Researching youth in troubling times: Mess, method and ethical puzzles

Supported by the BSA Youth Study Group, in association with the Leeds Centre for Interdisciplinary Youth Research, this event is intended to facilitate reflection on how we ‘do’ youth research.

A BSA Youth Study Group event

The experiences and conditions of youth and young adulthood are a source of great interest within the discipline of sociology and beyond. The study of young people’s lives, transitions and aspirations has long been conceived as offering productive and unique opportunities to untangle wider processes of social change. As such youth research remains diverse and vibrant, particularly that which is concerned with the complex, and often fraught, issues of youth aspirations and transitions. Like all fields of social research, however, studies of youth are beset with a range of messy and discomfiting methodological and ethical puzzles, which are often hidden from view and ‘cleansed’ in the write-up of research publications. 
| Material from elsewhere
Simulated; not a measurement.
{"formula": "Ba5Zn5Ga2", "space_group": "C2/m", "property": "orbital make-up of the electronic states", "method": {"name": "r²SCAN, with Löwdin's projections of the states", "program": "our DFT code", "known_error": "In our tests on 61 crystals, our DFT code and VASP agreed within 0.05 eV on a centre and 1 point on a share nine times in ten, but another choice of orbitals often changes a share by 10 to 60% of itself, and typically moves a centre by 0.1 eV, or by 0.3 for an early metal's d and 0.7 for a metal's p."}, "notes": ["Our DFT code projects the states on free atoms' orbitals, made orthogonal by Löwdin's method, and our own script averages over energy, so counts and shares are approximate.", "A shell's centre is the mean energy of the middle 80% of its filled states, over all its element's atoms, and its marks are the means around their 10% and 90% points. Its count includes its share of the bonds, so a formally empty shell has one too.", "In our tests against measurement (in arXiv:1505.05245 and arXiv:2007.11150), r²SCAN put the d states of Zn and Cd 1.6 to 3.2 eV too high.", "Energies are from the Fermi level, and states are counted down to −17 eV. A shell may have gaps between its marks, so its centre is a mean and needn't be a level. Weight in a distant band can pull a mark far out, and the centre too.", "Densities of states are of both spins, and are converged to about 5%, except beside narrow peaks and in dips. Those at the Fermi level are averaged over about 0.1 eV, so beside a steep edge they take in its tail.", "The rest of the states lies in shells that aren't named, such as most elements' outer s, or in no orbital, as between the atoms. Most metals' empty p shells aren't projected on, so their neighbours' counts and shares take in part of that weight.", "The empty d shell of Ba is projected on for the shares, and not for the counts.", "The d shell of Ba is wide enough to take in part of the neighbours' states, so its weight at the Fermi level can be too high.", "These states are calculated without spin–orbit coupling, which would split Ba 5p."], "caution": "The crystal's structure or ground state is in some doubt; see the notes after the results.", "values": {"filled_shells": {"Ba 5p": {"electrons_per_atom": 6.0, "centre_eV": -14.11, "lower_mark_eV": -14.5, "upper_mark_eV": -13.8}, "Zn 3d": {"electrons_per_atom": 10.0, "centre_eV": -7.33, "lower_mark_eV": -7.5, "upper_mark_eV": -7.2}, "Ga 4s": {"electrons_per_atom": 1.7, "centre_eV": -5.87, "lower_mark_eV": -7.8, "upper_mark_eV": -2.3}, "Ga 4p": {"electrons_per_atom": 3.6, "centre_eV": -1.56, "lower_mark_eV": -5.5, "upper_mark_eV": -0.2}}, "states_at_the_fermi_level_per_eV_per_atom": 0.66, "mean_states_per_eV_per_atom_in_ranges_from_the_fermi_level": {"−1.5 to 0 eV": 0.64, "−0.3 to 0 eV": 0.75, "0 to 0.3 eV": 0.74, "0 to 1.5 eV": 0.78}, "shares_at_the_fermi_level_percent": {"Ba 5d": 50, "Ga 4p": 22, "Ga 4s": 1, "the rest": 27}, "states_at_the_fermi_level_per_eV_per_atom_of_its_element": {"Ba 5d": 0.79, "Zn 3d": 0.006, "Ga 4s": 0.028, "Ga 4p": 0.87}}, "structure": {"cell": {"a": 17.428, "b": 4.5, "c": 13.173, "beta": 129.71}, "sites": [["Ba", "2a", 0, 0, 0], ["Ba", "4i", 0.3171, 0, 0.4266], ["Ba", "4i", 0.3858, 0, 0.197], ["Zn", "2c", 0, 0, 0.5], ["Zn", "4i", 0.0785, 0, 0.3121], ["Zn", "4i", 0.2939, 0, 0.8344], ["Ga", "4i", 0.3906, 0, 0.7388]], "relaxed_in": "r²SCAN", "starting_structure": "a calculated one from the Alexandria database"}, "ground_state": {"method": "r²SCAN", "program": "our DFT code", "energy_above_hull_meV_per_atom": 83, "magnetic_order": "ferromagnetic", "kind_of_order_is_decided_in_this_method": false}, "notes_on_the_results": {"notes": ["Within 1.5 eV of the Fermi level the density of states, per eV and atom and averaged over about 0.1 eV, is highest (0.91) at +0.85 eV. Within 1.5 eV of the Fermi level it is lowest (0.22) at the lower end of that range.", "The remaining notes are on the crystal's structure and ground state.", "The magnetic order is undecided, since no order with opposed spins was tried. DFT often gives a metal weak moments that the real one lacks, so this one's may not be real."]}, "run_times": {"this_property": ["Our DFT code, r²SCAN single point with density of states, 2 runs (12 atoms, 8×8×8 k-mesh, 16×16×16 k-mesh for the density of states, spin-polarised): 9.6 to 9.9 min each on 16 vCPUs (AMD EPYC).", "Our DFT code, r²SCAN single point with density of states, 2 runs (12 atoms, 13×13×13 k-mesh, 16×16×16 k-mesh for the density of states, spin-polarised): 8.4 to 11 min each on 32 vCPUs.", "Together these used 16 vCPU-hours.", "Of these, the runs added for the analysis of the shells (methods run: r²SCAN) used 7.1 vCPU-hours.", "Of these, the runs added for the analysis of the Fermi level (methods run: r²SCAN) used 8.6 vCPU-hours.", "A calculation may also rest on runs that weren't added for it."]}}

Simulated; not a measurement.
{"formula": "LiBa4Ta3O12", "space_group": "P6_3mc", "property": "the electronic and static permittivities, Born charges and optical vibrations at Γ", "method": {"name": "the dielectric response, starting from the crystal as relaxed in LDA", "program": "our DFT code", "run_in": "LDA", "as_run": ["Our DFT code calculated the response to a field and the vibrations at Γ by perturbation theory in LDA, for the relaxed crystal. The k-mesh may be coarse for the vibrations. It wasn't refined further, since a small error in their forces would change the static permittivity by under 4%."], "by_quantity": ["birefringence: LDA, of the electrons alone, at long wavelengths; in size", "refractive index: LDA, of the electrons alone, at long wavelengths"], "in_general": "Perturbation theory gives the electronic permittivity and, except in most magnets, the Born charges. Where it can't take the ground state's functional, another stands in. Harmonic vibrations give the ions' part. Against measurements, r²SCAN's electronic permittivity was typically 5% off (HSE06's 2%), at worst 31% high or 66% low, and the top frequency 3%. Across 120 crystals, r²SCAN's static permittivity was typically 4% off below 20, and 21% above. Our DFT code gives the electrons' response and force constants. A repeat uses VASP. Our own scripts take slopes where runs give only forces or Berry phases, impose symmetry and sum rules, find the modes, and apply Gonze and Lee's formulas."}, "notes": ["Our DFT code calculated the response to a field and the vibrations at Γ by perturbation theory in LDA, for the relaxed crystal. The k-mesh may be coarse for the vibrations. It wasn't refined further, since a small error in their forces would change the static permittivity by under 4%."], "structure": {"cell": {"a": 5.706, "c": 18.83}, "sites": [["Li", "2a", 0, 0, 0.0232], ["Ba", "2a", 0, 0, 0.1853], ["Ba", "2b", "1/3", "2/3", 0.0437], ["Ba", "2b", "1/3", "2/3", 0.4425], ["Ba", "2b", "1/3", "2/3", 0.8207], ["Ta", "2a", 0, 0, 0.3801], ["Ta", "2b", "1/3", "2/3", 0.25], ["Ta", "2b", "1/3", "2/3", 0.6229], ["O", "6c", 0.1684, 0.8316, 0.3109], ["O", "6c", 0.1716, 0.8284, 0.5703], ["O", "6c", 0.1613, 0.8387, 0.9327], ["O", "6c", 0.4998, 0.5002, 0.1925]], "relaxed_in": "LDA", "starting_structure": "a measured one from the Crystallography Open Database"}, "values": {"electronic_permittivity": 4.81, "static_permittivity": 35.7, "refractive_index": 2.193, "birefringence": 0.063, "lowest_optical_vibration_at_Γ_in_cm⁻¹": 36, "highest_vibration_at_Γ_without_the_longitudinal_shift_in_cm⁻¹": 861, "highest_vibration_at_Γ_with_the_longitudinal_shift_in_cm⁻¹": 861}, "notes_on_the_results": {"notes": ["Electronic permittivity ε∞, with the ions held: 4.90 in the plane of a and b and 4.63 along c, with a mean of 4.81. Well below the gap and above the vibrations, the mean gives a refractive index of 2.193, and the birefringence is 0.063, with the lower index for a field along c.", "Born charges in e, as means over directions, with their range over an element's sites: Li +1.26, Ba +2.73 to +3.11, Ta +6.27 to +7.31, O −2.94 to −2.46.", "Static permittivity, with the ions free and the cell held: 41.0 in the plane of a and b and 25.2 along c, with a mean of 35.7. Of the 30.9 that the ions add to the mean, 10.2 comes from the vibration at 189 cm⁻¹ (kinetic energy 73% O and 25% Ta), 5.92 from that at 132 cm⁻¹ (65% Ba, 19% O and 15% Ta) and 4.02 from that at 85 cm⁻¹ (75% Ba and 14% O). The polar vibrations' mean frequency, weighted by what each adds and taken over inverse squares, is 140 cm⁻¹.", "Optical vibrations at Γ, without the longitudinal shift, run from 36 to 861 cm⁻¹, and number 117. The lowest one's kinetic energy is 49% Ta, 34% Ba and 16% O, and the highest one's 99% O. With the field that a long polar wave brings, the polar vibrations reach 859 cm⁻¹ at most, so the highest frequency is still the 861 of one that isn't polar."]}, "run_times": {"this_calculation": ["Our DFT code, LDA DFPT Γ-point phonons, permittivity and Born charges with their ground state (40 atoms, 32 k-points, 32-point k-mesh for the density and further k-points of its own for the field's response): 3.2 min on 16 vCPUs (AMD EPYC)."]}}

Supported by the BSA Youth Study Group, in association with the Leeds Centre for Interdisciplinary Youth Research, this one-day event is intended to facilitate reflection on how we ‘do’ youth research on young people’s transitions and aspirations, and the (ethical, methodological and emotional) challenges such work might present in contemporary times. In doing so, the event seeks to contribute to the on-going dialogue about the sometimes-messy conditions of knowledge production in which youth researchers operate.  We invite papers from youth researchers in sociology and sister disciplines, and across the career stage, to share the ethical and methodological challenges they have encountered or are currently grappling with. Papers may cover topics including but not limited to:

  • Recruitment, participation and informed consent
  • Researcher-Gatekeeper relations
  • Power and positionality in research
  • Navigating institutional ethics frameworks
  • Emotion, affect and the research encounter
  • The challenges of longitudinal qualitative research
  • The potential and limitations of creative, visual and mobile methods
  • Representing youth?: The ethics of representations and ‘giving voice’
  • ‘Impact’, dissemination and the challenges of ‘public sociology’ in youth research


Professor Tracy Shildrick (School of Sociology and Social Policy, University of Leeds; Co-Director of the Leeds Centre for Interdisciplinary Youth Research) will reflect upon, and consolidate, the key themes from the day.

There will be a small registration fee for attendees and participants, including a reduced rate for BSA members and concessionary rates for PGR students.